Task goal: List every person whom the article on data science workflows mentions by name, and give each one's job title and company.

-------- Extract provided --------

Want to unleash chaos in data science?
Build unreliable workflows.
Going Senior Data Scientist Nick Lowery explained, “Inevitably, the team will get so bogged down fighting fires and struggling to maintain existing systems, the ability to produce new work will go to zero.”
Luckily, there are plenty of tools and practices teams can use to avoid these setbacks and succeed in workflow development. Senior Manager of Enterprise Data Nikki Marinsek and her peers at Evidation have developed a solid process, which includes defining inputs and desired outputs and using dbt and Github Actions workflows to build and validate data each day.
According to her, following these steps isn’t just helpful for her team; it’s essential for the success of the business.
“Data is critical both internally at Evidation and for our clients,” Marinsek said.
There are many reasons why teams need strong data workflows. For CompanyCam Data Scientist Wyatt McLeod, one of the biggest ones is knowing when something is wrong with data quality. He believes that, when data scientists know more about the data itself, they’ll have a better understanding of where to apply it.
“In data-oriented professions, more so than many others, knowledge is power,” McLeod said.
Below, Lowery, Marinsek and McLeod share more about how — and why — their teams build successful data workflows and the advice they’d give to others in the field who wish to improve their approach to workflow development.

-------- Exercise data --------

Computed values

anhydrite (calcium sulphate) (Cmcm) by DFT-r2SCAN → calculated largest spacing between adjacent energy levels near the Fermi level 6.918 eV, calculated electronic gap between occupied and empty levels 6.918 eV
TiZrO4 (I-4m2) by DFT-PBEsol → volume 12.8 Å^3/atom
trigonal In4GaSc3N8 (P3m1), neutral V(N) (site 7 of 8), 48-atom cell by rev-vdW-DF2 → calculated largest spacing between adjacent energy levels near the Fermi level 0.501 eV, calculated electronic gap between occupied and empty levels 0.000 eV
rhombohedral AgCu3O2(0001) surface (R-3m), 6.1 Å film by DFT-PBE → EA 4.44 eV
tetragonal PtNi3Al4(110) surface (P4/mmm), 10.2 Å film by r2SCAN+rVV10 → vacuum work function 4.91 eV
orthorhombic Hf2Nb3(010) surface (Fmmm), 7.4 Å film by DFT-PBE → E_surf 1.72 J/m²
MgFeF4, (100) film, about 10 Å thick ({110} on the underlying tetragonal axes), with H for the outermost F by revPBE → calculated band gap 0.00 eV
cubic Cs2YAgF6(110) surface (Fm-3m), 6.6 Å film by r2SCAN+D3(BJ) (remark: doubtful: it includes the strain energy of another functional's geometry) → E_surf 0.39 J/m²
monoclinic Zn2As3I(001) surface (C2/c), 3.9 Å film by HSE06@PBE → ionization potential (IP) 5.43 eV
CoNiAs2 (P-3m1), (11-20) surface, 9.0 Å film by DFT-PBE → E_surf 1.00 J/m²
tetragonal NbH (niobium monohydride) (I4/mmm) by WC → D(E) averaged from about 0.2 eV below to about 0.2 eV above E_F 0.533 states/eV per atom, average v_F 4.749 10⁵ m/s
wurtzite InAs (P63mc), (10-10) surface, 7.4 Å film by PET-OMat-S (machine-learned potential) → E_surf 0.39 J/m²; vs measured: InAs (F-43m): surface energy 0.43 J/m² (single crystal, (110) face, indentation)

--------

Solved exercise:
The article names three people:
- Nick Lowery is a Senior Data Scientist at Going.
- Nikki Marinsek is Senior Manager of Enterprise Data at Evidation.
- Wyatt McLeod is a Data Scientist at CompanyCam.